Featuring star athletes and others who have overcome various forms of adversity to become champions, the latest Nike ad is narrated by Kaepernick and finishes with the tag line: “Believe in something, even if it means sacrificing everything.” The line induces either chills or nausea, depending on your tolerance of corporate plays at poignancy. It appeared to find the mark with consumers; Nike’s stock touched an all-time high after the advert was launched.
Trump, though, thought the ad did not work. “What was Nike thinking?” he tweeted.
Authentic, relevant, digital
Patrick Rishe, a professor who interviewed 50 people in sports marketing and media for his recent book They Shoot… They Score, said the company had obviously done its research and was thinking it was going to sell shoes. “The messages that these companies are getting from their market research with millennials and Gen Z consumers is these people want their brands to be authentic, they want them to be culturally relevant, they have to be digital,” Rishe said.
“Younger folks want brands to stand for something. ‘I don’t want to just see your logo. You’re just trying to sell me some shoes or shirts. I want you to stand for something.’ And when you take that leap of faith as a company, you are running risks,” he adds.
America’s social and economic divisions predate Trump. But as a candidate and now as president, he clearly comprehends what corporations have also realized: taking definitive stands on divisive issues may alienate some people but it also inspires loyalty.
Trump understands that he can make a stronger connection with consumers — i.e. voters — if he does not restrict the conversation to products or to policies.
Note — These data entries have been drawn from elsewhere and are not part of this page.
Estimates from a network trained on simulations for materials that may not exist

C11H10N2O2 (Cc, No. 9) was studied in ML-r2SCAN meta-GGA, where its αV/3 at 300 K equals 20.6 ×10⁻⁶ K⁻¹. Within ML-r2SCAN meta-GGA, Zr0.44Ta0.37Nb0.19Ox glass (remark: a learned potential made the glass) is found to have a static dielectric constant ε0 of 21.4. BaSrRhO3 (C2/m, No. 12) was studied in ML-r2SCAN meta-GGA, where its shear modulus of elasticity equals 55 GPa. Within ML-r2SCAN+rVV10 with HSE06 band edges, Y on Be's site in Zn3BeTe4 (I-42m) (remark: further charges may be stable) is found to have a transition level ε(0/-) measured from the VBM of 2.23 eV. VInBr2F (P-1, No. 2) was studied in ML-r2SCAN+U+rVV10 (remark: without LO-TO splitting), where its maximum zone-center phonon frequency (no LO-TO splitting) equals 370 cm^-1. Within ML-HSE06 + SOC, the InxGa1−xAs (x = 0.875)/In0.625Al0.375As0.875Sb0.125 heterojunction, strained to InP0.6875Sb0.3125 (001) (remark: this method failed a lab check) is found to have a ΔEv (first layer relative to the second layer) of 0.01 eV. single-layer h-BN supported on Ti3C2Cl2 was studied in ML-r2SCAN+rVV10, where its unrelaxed work of adhesion equals 0.26 J/m^2. Within ML-r2SCAN meta-GGA, a dilute Sb solute in Pd (Fm-3m) is found to have a solution energy referenced to the solute's elemental chemical potential of -1.73 eV. RaGeSiS4 (P21/m, No. 11) was studied in ML-r2SCAN+rVV10 (remark: without LO-TO splitting), where its maximum zone-center phonon frequency (no LO-TO splitting) equals 564 cm^-1. Within ML-r2SCAN meta-GGA, Zr2Sc3TiGa8O22 (I4/m, No. 87) is found to have a bulk modulus B of 187 GPa. Within ML-r2SCAN meta-GGA, SrIn10Ge2Pt (P-6, No. 174) is found to have a predicted bandgap energy of 0.00 eV. Within ML-r2SCAN meta-GGA, Cs2AgTbCl6 (Fm-3m, No. 225) is found to have a bulk modulus B of 28.3 GPa. an amorphous SiO2–HfO2 dielectric stack incorporating a layer of Sc–Th–O with cation fractions of 75% Sc and 25% Th was studied in ML-r2SCAN meta-GGA (remark: a learned potential made the glass; this method failed a lab check; the HfO2 is largely crystalline), where its ΔVT equals -0.186 V. A neutral oxygen vacancy (VO) in Ba2PbTiO6 (Fm-3m, No. 225) (O-rich) was studied in ML-r2SCAN meta-GGA, where its energy of formation equals 2.10 eV. Li4Mg4MnGeS8 (Pm, No. 6) was studied in ML-r2SCAN+rVV10, where its hole eff. mass equals 1.42 mₑ. Within ML-r2SCAN and r2SCAN+rVV10, Ba2ZnSbP (P21/m, No. 11) is found to have an εs of 18.3. a Ru4Si3(001)/MgSiAs2(001) stack was studied in ML-r2SCAN+rVV10 with HSE06 band edges (remark: this method failed a lab check), where its electron Schottky barrier equals 1.02 eV. a Nb5Te4/SiGe(100) Schottky junction was studied in ML-r2SCAN meta-GGA, where its specific interfacial energy equals 0.70 J/m^2. A (1 1 1)-oriented surface of manganous sulfide (Fm-3m, No. 225) was studied in ML-r2SCAN meta-GGA, where its surface energy per unit area equals 0.80 J/m^2. the BaZrxTi1−xO3 (x = 0.25)/SrHfO3 heterojunction, strained to Ba0.5Sr0.5HfO3 (001) was studied in an ML model of a dielectric-dependent hybrid + SOC (remark: this method failed a lab check), where its ΔEc (second layer relative to the first layer) equals 2.44 eV. barium aluminum pentafluoride (P212121, No. 19) was studied in ML-HSE06 hybrid DFT, where its predicted bandgap energy equals 9.87 eV. Within ML-HSE06 hybrid DFT, V2GeO3 (C2/m, No. 12) is found to have a predicted bandgap energy of 0.00 eV. Within an ML model of a dielectric-dependent hybrid + SOC, the PbTiO3/BiScO3 heterojunction, strained to Ca0.5Pb0.5Sn0.5Ti0.5O3 (001) (remark: this method failed a lab check) is found to have a ΔEv (first layer relative to the second layer) of 0.15 eV. Within ML-r2SCAN meta-GGA, RbPbBi (Pnma) is found to have a predicted bandgap energy of 0.92 eV.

# Output of a DFT surrogate for materials that may not exist

ML-r²SCAN+rVV10 run on tetragonal In2SeTe2 (I41md, tetragonal), (100) face, from the bulk band edges finished: electron affinity (EA) = 3.94 eV
ML-r2SCAN meta-GGA run on tetragonal InMo2Ta3 (P4/mmm, tetragonal) finished: bare Drude plasma energy = 3.34 eV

{"formula": "orthorhombic LiNiPO4", "sg": "Pnma", "xc": "ML-PBE0", "ε_inf": 3.0}
{"formula": "tetragonal Tc5Co4Ge6", "sg": "I4", "xc": "ML-r²SCAN", "bulk modulus B0 [GPa]": 192}
{"formula": "GaSe monolayer in contact with VN (100)", "xc": "ML-r2SCAN+rVV10 with HSE06 band edges", "remark": "this method failed a lab check", "Ec − EF at the interface [eV]": 0.5}
{"formula": "orthorhombic BaAgSi", "sg": "Immm", "xc": "ML-r²SCAN", "bulk modulus B0 [GPa]": 45}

# Surrogate-model predictions for known or invented materials (not calculations)

We ran ML-r2SCAN meta-GGA on W2Zn2SrMg3O12 (R3m, rhombohedral) and found that its mean electron mass is 1.79 electron masses.
We ran ML-r2SCAN+rVV10 on S17H14CoN2O4 (P-1) and found that its bulk modulus is 15.1 GPa.
We ran ML-r2SCAN+rVV10 on amorphous Ge60S18Se17Te5 (remark: a learned potential made the glass) and found that its density is 4.59 g/cm³.
We ran ML-r2SCAN meta-GGA on Si in dilute solid solution in bcc Nb and found that its heat of solution from its element is -1.10 eV.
ML estimates for materials that may not exist

ML-r²SCAN+U gives TlLaCoWO6 [P21] a d ln M/d ln V of 0.0. ML-r²SCAN predicts that Al6CoCu [I4/mmm, #139] has a d ln M/d ln V of 1.8. ML-r²SCAN+U gives Mn6Co4Si5O20 [P42/nnm, #134] a d ln M/d ln V of 0.1. ML-r²SCAN gives ZrMn5Hf7 [Cm, #8] a d ln M/d ln V of 1.7. ML-r²SCAN predicts that CrPt3Se6 [R-3, #148] has a d ln M/d ln V of 0.5. ML-r²SCAN gives Cr2IrBa2Si2 [Cmmm, #65] a d ln M/d ln V of 0.5. ML-r²SCAN+rVV10 gives NiY7Cl12 [R-3, #148] a d ln M/d ln V of 0.3. ML-r²SCAN+rVV10 predicts that Ce5Ga2Sb2 [Cmce, #64] has a d ln M/d ln V of 0.6. ML-r²SCAN predicts that NbCrFe2GeIr3 [I4/mmm] has a d ln M/d ln V of 1.0. ML-r²SCAN predicts that Gd3CdGaS7 [P63, #173] has a d ln M/d ln V of 0.0. ML-r²SCAN gives KFe12As6 [P-31m] a d ln M/d ln V of 0.6. ML-r²SCAN gives Hf2ZrIr [P4/mmm, #123] a d ln M/d ln V of 4.0. ML-r²SCAN predicts that Zr4MnCu [I422, #97] has a d ln M/d ln V of 1.4. ML-r²SCAN predicts that Ni2RhSe4 [Imma, #74] has a d ln M/d ln V of 7.0. ML-r²SCAN+U gives Sr2Fe2O7 [P-31m] a d ln M/d ln V of 0.6. ML-r²SCAN+U gives CaZrMo(PO4)3 [R3c, #161] a d ln M/d ln V of 0.0. ML-r²SCAN gives Hf4Zn2Fe3Pt5Au10 [P21/m, #11] a d ln M/d ln V of 0.5. ML-r²SCAN predicts that Cr2CoNi [P4/mmm, #123] has a d ln M/d ln V of 2.0. ML-r²SCAN predicts that ScTaMo2Pd12 [Pmc21, #26] has a d ln M/d ln V of 3.8. ML-r²SCAN+U predicts that Pb2VO4 [Cmce, #64] has a d ln M/d ln V of 0.1. ML-r²SCAN predicts that Sr2BiCoS5 [Cmc21] has a d ln M/d ln V of 0.2. ML-r²SCAN+U predicts that LaCr(PO4)2 [P-3m1, #164] has a d ln M/d ln V of 0.1. ML-r²SCAN predicts that CoNiPt2 [Cmmm, #65] has a d ln M/d ln V of 0.5. ML-r²SCAN gives TiCo2C [P4/nmm, #129] a d ln M/d ln V of 1.5. ML-r²SCAN predicts that BaRa2RuO5 [Immm, #71] has a d ln M/d ln V of 0.3. ML-r²SCAN+U gives Sr3Li2Ca3Ru2O12 [R-3c, #167] a d ln M/d ln V of 0.2. ML-r²SCAN gives Zr2Al3V2RePd [R-3m] a d ln M/d ln V of 3.2. ML-r²SCAN+U gives inverse trirutile Cr2TeO6 a d ln M/d ln V of 0.2. ML-r²SCAN gives V3Se3S [Cm, #8] a d ln M/d ln V of 0.6. ML-r²SCAN gives Zr2Sc2GaNiIr9Pb [I-4m2] a d ln M/d ln V of 2.1. ML-r²SCAN gives VRu2Zn [P4/mmm] a d ln M/d ln V of 7.1. ML-r²SCAN predicts that Ba4CoIn12 [Im-3m, #229] has a d ln M/d ln V of 2.1.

Crystal; Space group; Theory; Atomic volume [Å^3/atom]
La3Si6Mo6Au3C4; I4mm; ML-r2SCAN; 16.3
ZnV₂Si₂₁O₄₈; C2; ML-r2SCAN+rVV10; 13.4
Mg4Au2Co; R-3m; ML-r2SCAN; 18.0
Zr₆CrTe₂; I4̄m2; ML-r2SCAN; 21.9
formula; theory; remark; separation work [J m-2]
film of monoclinic Ga₂O₃(100) on trigonal Ta₂C(0001); ML-r²SCAN+rVV10; this method failed a lab check; 2.79
film of cubic ZnS(100) on tetragonal CuAl₂(101); ML-r²SCAN+rVV10; this method failed a lab check; 1.42
Pm-3m CsBr(110) on Cmme Pb2OClF(010); ML-r²SCAN+rVV10; this method failed a lab check; 0.29
Fm-3m BaF2(110) on I4/mmm Ca4As2O(101); ML-r²SCAN+rVV10; this method failed a lab check; 0.89
film of rhombohedral CaPdF₆(011̄2) on orthorhombic RuAl₂(001); ML-r²SCAN+rVV10; this method failed a lab check; 4.19
film of cubic CoAl(110) on tetragonal AgAlTe₂(101); ML-r²SCAN+rVV10; this method failed a lab check; 1.51
film of cubic Co₂MnGe(111) on cubic SrN₂O₆(111); ML-r²SCAN+rVV10; this method failed a lab check; 1.62
film of cubic KCl(100) on orthorhombic Sb₂Se₃(100); ML-r²SCAN+rVV10; this method failed a lab check; 0.16
film of cubic CoSi₂(110) on tetragonal SnO₂(110); ML-r²SCAN+rVV10; this method failed a lab check; 1.82
film of orthorhombic BaMgF₄(010) on rhombohedral MoS₂(0001); ML-r²SCAN+rVV10; this method failed a lab check; 0.29
Fm-3m NaBr(110) on I4/mcm SrS2(112); ML-r²SCAN+rVV10; this method failed a lab check; 0.59
film of cubic TiRu(110) on monoclinic In₂Si₂O₇(110); ML-r²SCAN+rVV10; this method failed a lab check; 2.70
film of hexagonal Zn(0001) on cubic CaO(100); ML-r²SCAN+rVV10; this method failed a lab check; 0.72
Fd-3m ZnAl2O4(110) on Fm-3m LiH(100); ML-r²SCAN+rVV10; this method failed a lab check; 1.07
film of hexagonal Mg(0001) on tetragonal BaSrTi₂O₆(110) [perovskite (100)]; ML-r²SCAN+rVV10; this method failed a lab check; 1.43
Fd-3m ZrMo2(100) on Fm-3m PbSe(110); ML-r²SCAN+rVV10; this method failed a lab check; 2.61
film of tetragonal RuO₂(100) on monoclinic Pb₂O₃(100); ML-r²SCAN+rVV10; this method failed a lab check; 0.88
film of cubic TiN(100) on cubic Yb(110); ML-r²SCAN+rVV10; this method failed a lab check; 1.57
film of hexagonal Mg(0001) on cubic Ca₃BiN(110); ML-r²SCAN+rVV10; this method failed a lab check; 0.64
R-3m Bi2Te2S(0001) on Ibam Ba2ZnSb2(010); ML-r²SCAN+rVV10; this method failed a lab check; 0.47
film of tetragonal Mo₂B(101) on cubic CaF₂(110); ML-r²SCAN+rVV10; this method failed a lab check; 0.99
F-43m CuI(100) on F-43m SiGe(110); ML-r²SCAN+rVV10; this method failed a lab check; 0.97
film of orthorhombic LaRh(010) on tetragonal TiAlN₂(001) [rock salt (100)]; ML-r²SCAN+rVV10; this method failed a lab check; 1.67
film of cubic NaCl(100) on cubic ThP(100); ML-r²SCAN+rVV10; this method failed a lab check; 0.53
Pm-3m TmAu(110) on Immm RbO(011); ML-r²SCAN+rVV10; this method failed a lab check; 0.54
film of rhombohedral RbLuS₂(101̄1) on tetragonal AgLaOS(001), lattice match 2; ML-r²SCAN+rVV10; this method failed a lab check; 0.85
film of tetragonal TlInSe₂(211) on cubic CoSi(110); ML-r²SCAN+rVV10; this method failed a lab check; 0.99
film of orthorhombic Ni₂Ge(101) on monoclinic InGa₃N₄(010) [wurtzite (11-20)]; ML-r²SCAN+rVV10; this method failed a lab check; 2.12
film of tetragonal ZnSnP₂(101) on orthorhombic BeSiN₂(010), lattice match 3; ML-r²SCAN+rVV10; this method failed a lab check; 1.15
film of cubic ScS(100) on hexagonal MoSe₂(0001); ML-r²SCAN+rVV10; this method failed a lab check; 0.58
film of tetragonal Hf₂Si(001) on tetragonal Rb₂CaH₄(001); ML-r²SCAN+rVV10; this method failed a lab check; 0.95
film of rhombohedral ZnPtF₆(011̄2) on monoclinic Pd₇Se₂(100), lattice match 2; ML-r²SCAN+rVV10; this method failed a lab check; 0.66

# Learned estimates of DFT results for materials that may not exist (not first-principles results)

* AgSbO3/NaSbO3 heterojunction (substrate: K0.5Na0.5TaO3(001)): an ML model of a dielectric-dependent hybrid+SOC (remark: this method failed a lab check) electron barrier from the first layer into the second 0.8 eV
Predictions of a model fitted to DFT for known or invented materials (not simulated directly).

We ran ML-r2SCAN+rVV10 on a tetragonal Si3Ge (112) [diamond structure (110)]/tetragonal Cu2CdSiTe4 (001) stack (remark: this method failed a lab check) and found that its work of separation per unit area is 0.89 J/m2.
W in Im-3m, dilute Pt solute
functional: ML-DFT-r2SCAN
heat of solution from its element: 0.93 eV

C in P63/mmc, dilute Ru solute
functional: ML-r2SCAN+rVV10
heat of solution from its element: 5.32 eV

fcc rhodium, dilute Ca solute
functional: ML-DFT-r2SCAN
heat of solution from its element: 0.47 eV

bcc molybdenum, dilute Ag solute
functional: ML-DFT-r2SCAN
heat of solution from its element: 1.98 eV

iridium (Ir) in Fm3̄m, dilute Nb solute
functional: ML-DFT-r2SCAN
heat of solution from its element: -2.17 eV

bismuth (Bi) in R3̄m, dilute Ag solute
functional: ML-r2SCAN+rVV10
heat of solution from its element: 1.09 eV

zirconium (Zr) in P6₃/mmc, dilute Mg solute
functional: ML-DFT-r2SCAN
heat of solution from its element: 0.23 eV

Estimates, from a fitted model

# ML-estimated band gap energy [electron volts]; ML-estimated Debye temperature [K]; ML-estimated volume per atom [Å³]; ML-estimated linear thermal expansion coefficient [10⁻⁶/K]; ML-estimated bulk modulus [GPa]
ytterbium manganese nickel oxide (Yb2MnNiO6) = 1.58 430 10.6 10.2 181
Cu1 Gd1 P2 Se6 (No. 163) = 1.80 180 24 13.1 34.4
cesium potassium germanide (Cs0.4K0.6Ge) = 1.33 160 36 34.3 14.7
Cs5 Cu2 P4 S2 Se12 = 1.83 140 31 25.2 15.9
Cl5 Hg7 In1 Se6 = 2.18 130 27 26.5 27.5
Eu1 N2 O1 Ta1 = 1.45 420 12.5 7.6 212
Cs1.88Pb0.12TeI6 = 1.49 100 45 40.7 12.9
cadmium zinc telluride (Cd0.12Zn0.88Te) = 2.17 210 29 8.2 48.8
Ge0.9025Si0.0475Se = 1.26 210 24 14.0 33.5
gallium copper sulfide (Ga1.5Cu0.2S2.8) = 2.50 310 21 8.9 47.5
BiI0.1Br0.9 = 0.31 110 35 27.8 19.5
lithium zinc nickel fluoride (Li2Zn0.8Ni0.2F4) = 6.53 490 10.1 22.4 68
calcium zirconium sulfide (Ca2ZrS4) = 2.43 320 24 10.8 56
Ba2Ca3Hf2Al2N8 = 2.66 400 15.5 9.0 108
As1 Pb1 Se3 = 1.19 170 26 17.5 34.6
Cd3 Li2 O12 S4 = 4.97 300 13.9 15.6 40.1
Ba4 F1 O8 Sb3 = 3.21 240 20 15.1 45.6
CsAl0.3Cd4In4.7Se12 = 1.83 170 29 10.2 27.5
PBa0.1Pb0.9Se3 = 1.89 160 26 16.7 32.2
mercury cadmium selenide (Hg0.38Cd0.62Se) = 0.81 160 28 3.4 52
cesium praseodymium cadmium sulfide (Cs3Pr3Cd5S11) = 2.98 200 28 16.0 33.2
rubidium europium vanadium selenide (RbEuVSe3) = 1.16 180 28 18.1 28.5
C8 Ca1 O6 Ta4 = 1.80 410 12.6 7.2 148
Ba2As1.56Sb0.44S5 = 2.00 220 27 17.1 29.7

Estimates, from a fitted model

# ML-estimated refractive index; ML-estimated static dielectric constant
Gd0.98Ho0.02GaO3: 2.07, 19.5
H8PtN2F6: 1.53, 4.99
K0.8Cs0.2Cl: 1.50, 5.0
PbTiSe3: 3.64, 49.7
Tl2GeF6: 1.61, 14.1
CdSiN2: 2.27, 10.8
Tl3Ga3Sn4Se7S3: 3.15, 29.1
Al0.64B0.36N: 2.08, 9.3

Instead of immigration, he talks about gang violence. Instead of Russian cyberattacks, he talks about Hillary Clinton. Instead of criminal justice reform, he talks about football.
It might not make sense for someone with urgent personal healthcare needs to vote for Trump based on a shared opinion about Kaepernick, just like it might not make sense for people to buy shoes because they admire Kaepernick. But it works.
“The point of branding is to make a corporation into a human being,” said Serazio. “And that is fundamentally ridiculous. And yet that is the basis of our advertising, contemporary consumer culture.”